In truth, the most dangerous of us can be any of us. There is no particular “look” for a killer, they look like everyone else. They’ll smile right at you just like your cherished friends & family. And they’re not always strangers. At some point in life, we all learn that enemies can become friends and friends need to be watched.
Some of the most horrific atrocities committed against people have been done by those previously considered to be friends & family. According to expanded homicide data from the Uniform Crime Reporting (UCR) Program of the Federal Bureau of Investigation:
“In 2011, in incidents of murder for which relationship of murder victims and offenders were known, 54.3 percent were killed by someone they knew (acquaintance, neighbor, friend, boyfriend, etc.); 24.8 percent of victims were slain by family members . . . accounted for 23.1 percent of murders.” A question that’s always raised with cases like that of Briana Kupfer: Did she know her killer?

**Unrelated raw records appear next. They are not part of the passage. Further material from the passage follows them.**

S 3.828 -1.537 6.991
S -2.117 1.276 6.969
S 3.843 4.092 7.003
Si 2.121 -8.233 7.472
Si 2.063 -2.669 7.466
Si 2.115 2.918 7.507
S 0.349 -1.467 7.956
S 0.337 4.027 7.98
Cu -1.401 -2.836 8.524
Cu 4.543 -0.06 8.57
Cu -1.477 2.753 8.591
Se -3.073 -1.193 9.145
Se 2.781 -3.927 9.266
Se 2.906 1.65 9.251
Hg 0.8 -5.612 9.845
Hg 0.88 0.091 9.983
Hg 0.811 5.635 9.996
Se -1.185 -3.995 10.671
Se 4.662 -1.191 10.725
Se -1.164 1.607 10.707
Cu -2.874 -0.136 11.295
Cu 3.049 -2.849 11.427
Cu 3.115 2.78 11.399
S 1.253 -1.555 11.989
S 1.284 4.03 11.994
Si -0.502 -8.283 12.41
Si -0.458 -2.752 12.477
Si -0.498 2.935 12.467
S -2.21 -1.606 12.897
S 3.606 1.186 12.934
S -2.188 4.156 12.964
Cu 1.809 -0.057 13.585
Se 0.201 -4.043 14.205
Se 0.176 1.628 14.231
Se 2.152 -1.217 15.672
Cu 0.441 -2.865 16.304
Cu 0.485 2.807 16.338
S 1.146 1.253 17.852

Si in place of one S atom (Cu12Hg6S11Se12Si7, charge -1, atomic moments summing to 0.6 μB), loosely relaxed in r2SCAN:
48
Lattice="3.3774 -8.4078 4.9871 3.3774 8.4078 4.9871 -5.1453 0 9.9773" pbc="T T T"
Si 0.701 1.227 2.19
Cu 1.086 -2.793 3.571
Cu 1.237 2.88 3.674
Se -0.643 -1.232 4.264
Hg 3.331 0.008 4.973
Hg 3.365 5.725 5.038
Hg 3.428 -5.809 5.311
Se 1.368 -3.939 5.681
Se 1.368 1.632 5.751
Cu -0.34 -0.043 6.342
S 3.831 -1.552 7.01
S -2.119 1.261 6.996
S 3.839 4.074 7.001
Si 2.061 -2.695 7.443
Si 2.087 -8.278 7.474
Si 2.097 2.922 7.504
S 0.329 -1.517 7.955
S 0.329 4.048 7.952
Cu -1.465 -2.802 8.588
Cu 4.523 -0.048 8.571
Cu -1.499 2.799 8.557
Se 2.782 -4.003 9.215
Se -3.14 -1.15 9.228
Se 2.868 1.641 9.246
Hg 0.759 -5.627 9.903
Hg 0.883 0.027 9.971
Hg 0.769 5.615 10.002
Se -1.204 -3.996 10.687
Se 4.69 -1.197 10.704
Se -1.114 1.66 10.667
Cu -2.712 -0.026 11.337
Cu 3.064 -2.869 11.351
Cu 3.117 2.806 11.37
S 1.277 -1.569 11.987
S 1.306 4.06 12.022
Si -0.52 -8.276 12.434
Si -0.461 -2.736 12.47
Si -0.46 2.935 12.467
S -2.213 -1.578 12.917
S 3.632 1.222 12.912
S -2.166 4.146 12.93
Cu 1.853 -0.043 13.564
Se 0.177 -4.027 14.205
Se 0.191 1.618 14.226
Se 2.142 -1.196 15.681
Cu 0.447 -2.853 16.297
Cu 0.479 2.789 16.336
S 1.128 1.267 17.877

Si in place of one Se atom (Cu12Hg6S12Se11Si7, charge -2), relaxed in r2SCAN:
48
Lattice="3.3774 -8.4078 4.9871 3.3774 8.4078 4.9871 -5.1453 0 9.9773" pbc="T T T"
S 0.503 1.249 2.008
Cu 1.025 2.857 3.538
Cu 1.078 -2.822 3.573
Se -0.566 -1.15 4.232
Hg 3.27 5.592 4.939
Hg 3.323 -5.532 5.037
Hg 3.387 0.038 5.039
Se 1.351 -3.936 5.702
Se 1.368 1.629 5.703
Cu -0.358 0.018 6.354
S 3.855 -1.537 6.983
S -2.164 1.274 6.999
S 3.817 4.044 7.009
Si 2.082 -8.263 7.447
Si 2.065 2.896 7.488
Si 2.126 -2.747 7.589
S 0.306 -1.534 7.873
S 0.325 4.063 7.982
Cu -1.431 -2.828 8.612
Cu 4.478 -0.069 8.604
Cu -1.471 2.756 8.582
Se -3.18 -1.23 9.247
Si 3.063 -3.917 9.286
Se 2.796 1.607 9.253
Hg 1.143 -5.275 9.89
Hg 0.803 -0.083 9.911
Hg 0.854 5.622 10
Se -1.258 -3.993 10.743
Se 4.723 -1.208 10.738
Se -1.16 1.581 10.698
Cu 2.973 -2.899 11.299
Cu -2.875 -0.06 11.346
Cu 3.148 2.762 11.375
S 1.239 -1.552 12.036
S 1.342 4.035 12.021
Si -0.422 2.893 12.447
Si -0.477 -8.298 12.488
Si -0.532 -2.7 12.459
S 3.711 1.229 12.937
S -2.192 4.005 12.883
S -2.257 -1.526 12.967
Cu 1.934 -0.044 13.599
Se 0.218 -3.993 14.221
Se 0.254 1.617 14.237
Se 2.19 -1.205 15.712
Cu 0.492 -2.845 16.349
Cu 0.484 2.746 16.391
S 1.129 1.231 17.962

Si in place of one Se atom (Cu12Hg6S12Se11Si7, charge -1, atomic moments summing to 0.6 μB), loosely relaxed in r2SCAN:
48
Lattice="3.3774 -8.4078 4.9871 3.3774 8.4078 4.9871 -5.1453 0 9.9773" pbc="T T T"
S 0.467 1.299 2.044
Cu 1.097 -2.838 3.582
Cu 1.129 2.811 3.651
Se -0.553 -1.164 4.238
Hg 3.342 -5.549 4.971
Hg 3.33 5.624 4.968
Se 1.357 -3.976 5.706
Se 1.358 1.587 5.743
Cu -0.382 -0.02 6.381
S 3.837 -1.514 6.969
S -2.168 1.275 6.981
S 3.824 4.041 7.005
Si 2.066 -8.251 7.489
Si 2.125 -2.742 7.538
Si 2.085 2.889 7.497
S 0.307 -1.57 7.9
S 0.341 4.036 7.999
Cu -1.455 -2.857 8.614
Cu 4.481 -0.067 8.596
Cu -1.482 2.754 8.566
Se -3.156 -1.209 9.248
Si 3.054 -3.924 9.296
Se 2.81 1.604 9.26
Hg 1.108 -5.237 9.916
Hg 0.783 -0.029 9.892
Hg 0.835 5.662 10.001
Se -1.256 -4.02 10.737
Se 4.743 -1.185 10.735
Se -1.188 1.595 10.689
Cu 3.076 -2.89 11.365
Cu -2.921 -0.015 11.352
Cu 3.113 2.754 11.389
S 1.25 -1.58 11.971
S 1.306 4.044 11.997
Si -0.528 -2.706 12.444
Si -0.442 2.892 12.439
Si -0.478 -8.302 12.473
S -2.26 -1.526 12.932
S -2.195 4.04 12.901
S 3.699 1.252 12.977
Cu 1.928 -0.075 13.548
Se 0.228 -3.983 14.214
Se 0.267 1.61 14.215
Hg -1.743 0.041 14.96
Se 2.165 -1.202 15.703
Cu 0.458 -2.834 16.35
Cu 0.476 2.729 16.38
S 1.126 1.223 17.947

A young woman named Brianna Kupfer was killed Thursday while working alone at the Croft House furniture store on North La Brea Avenue. Coming from Pacific Palisades, Brianna Kupfer texted a friend of hers at around 1:30 ish P.M. The text message stated she felt uncomfortable about a particular person who was in the store. Kupfer’s friend did not immediately respond to the note, according to investigators with the Los Angeles Police Department (LAPD).
Approximately twenty minutes later, a customer who strolled into the furniture store found Brianna Kupfer laying on the floor, covered in blood. The woman was pronounced dead on the scene, according to police.

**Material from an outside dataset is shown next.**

Relaxed crystal structures

MnSi2Bi (P4/nmm), relaxed in r2SCAN+rVV10:
{"group": "P4/nmm", "origin": 2, "cell": {"a": 3.077, "c": 15.317}, "sites": [["Mn", "2c", 0.25, 0.25, 0.1191], ["Si", "2c", 0.25, 0.25, 0.798], ["Si", "2c", 0.25, 0.25, 0.9573], ["Bi", "2c", 0.25, 0.25, 0.6195]]}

Now, a man is suspected of having stabbed twenty-four-year-old Brianna Kupfer to death while working at the store in Hancock Park last week. The man was later identified as Shawn Laval Smith.
Shawn Laval Smith
Thirty-one-year-old Shawn Laval Smith was arrested following a vigorous manhunt across the region. The Los Angeles Police Department substantiated Smith’s arrest on the social media platform Twitter. The young man was recognized in the midst of waiting for a bus near Fair Oaks Avenue & Colorado Boulevard, according to a law enforcement source.

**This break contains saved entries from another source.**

207
Lattice="10.8886 0 0 0 10.8886 0 0.5327 0.1803 30.2467" pbc="T T T"
O 2.813 8.217 0.139
O 8.332 2.722 0.244
Si 1.667 7.125 0.643
Si 4.414 4.126 0.691
Si 3.934 9.325 0.677
Si 1.312 1.321 0.771
Si 7.257 1.589 0.807
Si 7.475 7.408 0.804
Si 9.156 9.127 0.785
Si 9.438 3.784 0.885
Si 2.813 5.428 1.874
Si 2.834 0.046 2.013
Si 8.331 5.536 1.996
Si 0.094 8.219 2.005
Si 5.58 8.215 1.97
Si 5.694 2.789 2.095
Si 8.289 10.861 2.124
Si 10.923 2.609 2.222
Si 4.194 6.802 3.287
Si 4.217 1.425 3.363
Si 1.497 4.084 3.353
Si 7.015 4.169 3.437
Si 9.698 6.819 3.417
Si 1.47 9.562 3.386
Si 6.849 9.561 3.444
Si 9.594 1.289 3.568
Si 2.877 2.78 4.744
Si 2.859 8.179 4.692
Si 8.289 8.195 4.746
Ge 5.507 0.04 4.829
Si 8.303 2.774 4.828
Ge 0.143 5.425 4.806
Ge 5.53 5.468 4.775
Ge 0.108 10.823 4.884
Ge 1.516 1.406 6.182
Ge 6.927 1.431 6.235
Si 4.187 4.099 6.198
Si 9.659 4.073 6.229
Ge 1.53 6.852 6.204
Ge 6.941 6.853 6.201
Si 4.15 9.506 6.174
Si 9.596 9.474 6.245
Si 11.016 2.731 7.601
Si 5.555 2.801 7.6
Si 8.294 5.428 7.579
Si 2.896 5.478 7.602
Si 10.939 8.126 7.619
Si 5.523 8.21 7.575
Si 2.83 10.877 7.568
Si 8.267 10.871 7.601
Si 4.167 1.418 8.887
Si 1.506 4.099 8.93
Si 1.453 9.508 8.921
Si 9.631 1.362 8.95
Si 6.898 4.158 8.988
Si 4.285 6.795 8.998
Si 9.505 6.853 9.005
Si 6.925 9.497 8.966
Si 2.914 2.801 10.31
Si 8.294 2.773 10.299
Ge 10.948 5.424 10.284
Si 2.876 8.202 10.278
Ge 10.94 10.811 10.348
Ge 5.504 10.922 10.263
Ge 5.931 5.779 10.544
Si 7.898 7.937 10.474
Si 4.347 4.18 11.612
Si 9.459 9.363 11.589
Ge 1.546 1.37 11.655
Ge 6.893 1.414 11.703
Ge 1.511 6.797 11.668
Si 4.234 9.522 11.706
Si 9.603 4.106 11.752
Si 5.854 8.109 12.709
Si 8.141 5.563 12.931
Si 11.054 2.74 13.024
Si 2.981 5.452 13.026
Si 10.885 8.09 12.983
Si 8.232 10.804 12.98
Si 5.543 2.82 13.136
Si 2.873 10.884 13.114
Si 9.63 1.285 14.223
Si 4.409 6.967 14.212
Si 1.413 9.406 14.275
Si 1.593 4.088 14.367
Si 7.053 4.147 14.436
Si 9.579 6.726 14.414
Si 6.837 9.484 14.356
Si 4.202 1.425 14.524
Si 2.864 8.133 15.61
Si 10.907 10.732 15.558
Si 8.382 2.637 15.679
Si 8.275 8.21 15.739
Ge 11.101 5.434 15.77
Ge 5.789 5.734 15.753
Si 3.048 2.983 15.903
Ge 5.599 10.916 15.875
O 1.08 0.832 16.337
Si 10.099 3.622 16.931
Si 4.239 4.622 17.02
Si 3.965 9.598 17.046
Si 9.408 9.734 17.044
Si 7.324 1.148 17.129
Si 1.854 6.567 17.057
Si 0.828 2.018 17.401
O 2.339 2.621 17.417
Ge 6.946 7.17 17.45
O 3.062 5.607 17.644
O 8.38 10.881 17.667
H 3.039 10.475 17.823
O 5.059 3.997 18.307
H 9.699 3.964 18.315
O 1.146 7.215 18.403
O 10.011 8.966 18.393
O 6.844 2.002 18.467
Si 5.354 8.549 18.556
O 0.356 1.276 18.783
Si 6.35 3.417 19.064
Si 10.665 7.67 19.106
O 7.578 4.481 19.184
O 9.621 6.419 19.198
Si 8.023 6.054 19.338
O 5.943 9.84 19.451
O 4.762 7.544 19.755
Si 10.924 1.262 20.341
O 5.841 3.139 20.578
O 11.078 8.142 20.621
O 9.333 1.19 20.719
Si 5.644 10.412 20.923
O 4.659 0.803 21.008
O 0.646 2.611 20.974
O 7.774 6.36 20.961
O 0.699 10.797 20.969
O 3.255 2.975 21.241
Si 4.58 7.687 21.347
Si 4.729 2.364 21.428
Si 10.938 9.437 21.562
O 7.036 10.898 21.578
O 1.6 4.977 21.657
O 3.058 7.281 21.739
Si 8.598 0.246 21.817
Si 1.79 3.356 21.814
O 4.933 9.217 21.781
O 9.354 9.703 21.827
O 5.535 6.695 22.197
Si 7.039 6.141 22.379
Si 2.345 6.091 22.559
O 7.01 4.58 22.856
O 5.219 2.557 22.971
O 0.777 9.17 22.981
O 8.756 0.932 23.272
O 1.569 2.851 23.335
O 3.481 5.262 23.366
O 7.713 6.983 23.603
O 1.347 6.71 23.667
Si 6.221 3.522 23.802
H 2.029 3.28 24.063
Si 0.668 8.088 24.166
O 10.025 7.772 24.491
O 7.228 2.574 24.638
Si 8.111 1.219 24.716
O 5.362 4.371 24.885
Si 3.946 5.136 24.898
Si 8.585 7.244 24.94
O 7.199 10.83 25.17
O 1.376 8.656 25.485
O 2.776 4.236 25.577
O 4.08 6.598 25.557
O 9.346 1.475 25.726
O 8.737 5.847 25.759
O 7.962 8.397 25.905
O 5.448 8.857 25.971
H 2.851 10.613 26.082
Si 6.892 9.589 26.183
O 0.771 2.73 26.394
Si 4.554 7.682 26.67
Si 2.146 9.463 26.66
Si 10.167 2.265 26.873
Si 2.045 3.603 26.881
O 9.355 3.636 27.197
Si 8.977 5.218 27.24
O 3.241 8.413 27.273
O 3.122 2.646 27.6
O 5.287 4.179 27.656
O 1.08 9.994 27.746
O 6.93 10.215 27.674
O 1.623 4.821 27.833
O 5.405 6.854 27.773
O 10.192 6.051 27.934
O 5.371 1.464 27.973
O 7.597 5.381 28.05
O 10.35 1.211 28.084
Si 4.58 2.842 28.281
Si 6.02 5.463 28.363
Si 6.151 0.261 28.765
Si 0.578 5.559 28.836
Si 11.049 10.812 28.817
O 9.957 9.799 29.439
O 1.383 6.765 29.532
H 7.71 7.352 29.611
O 5.097 10.218 29.555
O 7.219 0.986 29.716
O 4.454 3.138 29.855
O 10.9 4.468 29.862
O 1.054 0.428 30.041
O 5.765 5.38 29.952
H 2.377 2.503 30.087

A periodic cell (Ge19H6O69Si113, charge -4), relaxed in r2SCAN:
207
Lattice="10.8886 0 0 0 10.8886 0 0.5327 0.1803 30.2467" pbc="T T T"
O 2.815 8.216 0.147
O 8.329 2.719 0.244
Si 1.666 7.122 0.643
Si 4.417 4.131 0.681
Si 3.931 9.335 0.672
Si 1.299 1.328 0.759
Si 7.253 1.587 0.811
Si 7.459 7.414 0.8
Si 9.146 9.129 0.795
Si 9.428 3.789 0.884
Si 2.826 5.427 1.869
Si 2.832 0.062 2.002
Si 8.327 5.543 1.998
Si 0.096 8.218 2.002
Si 5.579 8.225 1.975
Si 5.689 2.786 2.095
Si 8.29 10.864 2.135
Si 10.921 2.615 2.217
Si 1.526 4.065 3.338
Si 4.221 6.78 3.3
Si 4.23 1.41 3.37
Si 7.027 4.156 3.436
Si 9.712 6.808 3.418
Si 1.493 9.552 3.372
Si 6.864 9.552 3.452
Si 9.616 1.279 3.573
Si 2.881 8.175 4.694
Ge 5.526 0.038 4.839
Si 2.898 2.777 4.753
Si 8.32 2.761 4.834
Ge 0.151 5.399 4.789
Ge 5.551 5.452 4.79
Si 8.297 8.179 4.751
Ge 0.141 10.817 4.876
Ge 1.517 1.42 6.185
Ge 6.913 1.456 6.247
Si 4.195 4.103 6.221
Si 9.648 4.088 6.229
Ge 1.548 6.831 6.173
Ge 6.941 6.855 6.215
Si 4.161 9.51 6.183
Si 9.602 9.488 6.223
Si 5.591 2.847 7.648
Si 11.016 2.751 7.602
Si 8.259 5.395 7.601
Si 2.942 5.521 7.628
Si 5.478 8.151 7.606
Si 10.992 8.151 7.559
Si 2.854 10.903 7.566
Si 8.278 10.892 7.584
Si 4.192 1.432 8.901
Si 1.563 4.085 8.914
Si 9.617 6.802 8.907
Si 1.491 9.507 8.898
Si 6.915 9.497 8.913
Si 9.63 1.376 8.951
Si 6.815 4.283 9.1
Si 4.409 6.66 9.112
Si 2.91 8.145 10.228
Si 2.986 2.848 10.34
Si 8.26 2.797 10.265
Ge 11.003 5.402 10.267
Si 8.164 8.037 10.288
Ge 10.986 10.838 10.322
Ge 5.522 10.907 10.265
Ge 6.561 6.392 11.301
Si 4.506 4.324 11.476
Ge 1.573 1.404 11.63
Si 9.534 9.407 11.597
Ge 6.885 1.434 11.696
Si 9.638 4.067 11.703
Ge 1.541 6.784 11.659
Si 4.168 9.536 11.672
Si 5.608 8.124 12.851
Si 11.05 2.714 13.014
Si 2.994 5.378 12.971
Si 8.232 5.477 12.963
Si 10.918 8.084 12.97
Si 8.214 10.8 12.954
Si 5.477 2.845 13.077
Si 2.861 10.907 13.099
Si 9.61 1.274 14.209
Si 1.585 4.069 14.346
Si 4.262 6.9 14.296
Si 1.409 9.424 14.268
Si 6.835 9.47 14.344
Si 6.988 4.118 14.421
Si 9.598 6.755 14.414
Si 4.2 1.43 14.51
Si 10.886 10.73 15.546
Si 8.358 2.637 15.655
Ge 11.087 5.412 15.749
Si 2.798 8.146 15.66
Si 8.252 8.196 15.74
Ge 5.756 5.717 15.762
Si 3.026 2.967 15.896
Ge 5.582 10.898 15.852
O 1.053 0.822 16.341
Si 10.07 3.615 16.915
Si 4.206 4.6 17.026
Si 9.39 9.729 17.032
Si 7.297 1.143 17.106
Si 1.811 6.554 17.071
Si 3.955 9.601 17.058
Si 0.8 2.015 17.396
O 2.311 2.615 17.414
Ge 6.917 7.158 17.446
O 3.03 5.597 17.638
O 8.367 10.887 17.642
H 3.053 10.507 17.828
O 5.016 3.979 18.322
H 9.659 3.965 18.294
O 6.814 1.994 18.443
O 1.105 7.183 18.423
O 9.984 8.955 18.382
Si 5.339 8.544 18.562
O 11.21 1.282 18.779
Si 6.318 3.4 19.06
Si 10.625 7.66 19.111
O 7.544 4.468 19.173
O 9.582 6.41 19.199
Si 7.987 6.039 19.335
O 5.937 9.83 19.457
O 4.758 7.533 19.762
Si 10.901 1.261 20.339
O 5.827 3.113 20.577
O 11.036 8.139 20.622
O 9.31 1.191 20.717
Si 5.629 10.403 20.929
O 4.635 0.787 21.009
O 0.63 2.605 20.975
O 7.738 6.343 20.956
O 0.675 10.792 20.956
O 3.239 2.962 21.248
Si 4.711 2.347 21.432
Si 4.567 7.678 21.353
O 1.587 4.971 21.648
Si 10.915 9.437 21.562
O 7.017 10.903 21.583
O 3.042 7.278 21.736
Si 8.578 0.252 21.822
Si 1.774 3.351 21.815
O 4.923 9.207 21.787
O 9.334 9.709 21.838
O 5.516 6.688 22.212
Si 7.02 6.127 22.383
Si 2.327 6.086 22.554
O 6.99 4.566 22.858
O 5.207 2.538 22.973
O 0.77 9.171 22.971
O 8.74 0.946 23.271
O 1.545 2.854 23.337
O 3.462 5.26 23.363
O 7.709 6.969 23.597
O 1.323 6.706 23.656
Si 6.202 3.508 23.806
H 2.001 3.286 24.067
Si 0.657 8.089 24.159
O 10.01 7.791 24.484
Si 8.101 1.216 24.721
O 7.209 2.566 24.651
O 5.339 4.36 24.883
Si 3.928 5.134 24.895
Si 8.581 7.236 24.933
O 7.199 10.817 25.165
O 1.375 8.652 25.473
O 2.753 4.24 25.573
O 4.074 6.596 25.552
O 9.341 1.474 25.723
O 8.755 5.837 25.742
O 7.945 8.377 25.904
O 5.436 8.857 25.975
H 2.843 10.607 26.089
Si 6.886 9.579 26.182
O 0.772 2.714 26.403
Si 4.545 7.677 26.669
Si 2.135 9.454 26.659
Si 10.163 2.257 26.875
Si 2.046 3.591 26.883
O 9.356 3.632 27.195
Si 8.987 5.216 27.229
O 3.229 8.403 27.273
O 3.139 2.638 27.581
O 5.303 4.172 27.649
O 1.061 9.979 27.739
O 6.936 10.21 27.671
O 1.632 4.803 27.847
O 5.399 6.847 27.769
O 10.206 6.046 27.919
O 5.383 1.461 27.975
O 7.606 5.394 28.031
O 10.336 1.199 28.084
Si 4.591 2.839 28.275
Si 6.03 5.461 28.354
Si 6.159 0.254 28.765
Si 0.581 5.552 28.835
Si 11.04 10.801 28.816
O 9.95 9.792 29.446
O 1.386 6.759 29.53
O 5.101 10.208 29.545
H 7.725 7.341 29.605
O 7.226 0.97 29.721
O 4.453 3.144 29.846
O 10.888 4.468 29.857
O 5.789 5.371 29.944
O 1.057 0.421 30.028
H 2.366 2.506 30.07

A periodic cell (Ge19H6O69Si113, charge -3, net moment 1 μB), relaxed in r2SCAN:
207
Lattice="10.8886 0 0 0 10.8886 0 0.5327 0.1803 30.2467" pbc="T T T"
O 8.323 2.717 0.249
O 2.816 8.204 0.151
Si 1.663 7.108 0.626
Si 1.291 1.299 0.742
Si 4.414 4.128 0.667
Si 3.935 9.325 0.656
Si 7.248 1.576 0.793
Si 7.457 7.394 0.786
Si 9.15 9.118 0.782
Si 9.433 3.786 0.862
Si 2.816 5.419 1.87
Si 2.828 0.048 1.997
Si 8.323 5.535 1.994
Si 0.102 8.209 1.996
Si 5.581 8.216 1.971
Si 5.684 2.782 2.083
Si 8.288 10.862 2.126
Si 10.924 2.612 2.202
Si 1.496 4.076 3.345
Si 4.206 6.784 3.292
Si 4.214 1.415 3.355
Si 7.004 4.161 3.434
Si 9.703 6.814 3.409
Si 1.474 9.56 3.377
Si 6.848 9.566 3.445
Si 9.606 1.289 3.559
Si 2.874 2.77 4.741
Si 2.87 8.179 4.695
Si 8.293 8.193 4.744
Ge 5.508 0.044 4.833
Si 8.309 2.766 4.83
Ge 0.137 5.415 4.802
Ge 5.536 5.458 4.785
Ge 0.124 10.829 4.875
Ge 1.516 1.406 6.19
Ge 6.917 1.443 6.241
Si 4.184 4.084 6.195
Si 9.643 4.082 6.237
Ge 1.546 6.831 6.177
Ge 6.949 6.854 6.192
Si 4.162 9.505 6.179
Si 9.607 9.486 6.228
Si 11.018 2.748 7.602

The post read, “We can confirm, Shawn Laval Smith, the suspect responsible for the murder of Briana Kupfer is in custody, after being located and detained by Pasadena PD around 11:50 A.M. this morning in the area of Fair Oaks and Colorado Blvd.”
Utilizing surveillance video footage, the LAPD witnessed Shawn Smith entering multiple businesses in the hours leading up to the killing. The police department released a video showing a man inside a nearby 7-Eleven store about thirty minutes after the murder of Brianna Kupfer.
They described him as a “tall, thin Black man with braided hair, who was last seen wearing a dark hooded sweatshirt, dark pants, black tennis shoes, a white mask, and a large, black backpack.”
According to the father of Brianna Kupfer, no one could have predicted the attack. But you never really know what’s happening in the lives of our peers until they tell us about it. So far, it doesn’t seem like Brianna knew her killer. She only saw someone in the store who looked “sketchy” and we’ve all come across such characters in our lives.
It’s good we’re talking about the case of Brianna Kupfer, it’s important! But according to statistics, Indigenous women & girls come up missing and murdered at much higher rates and rarely get the media attention they need. All murder cases are important so share your conversations in the comments below!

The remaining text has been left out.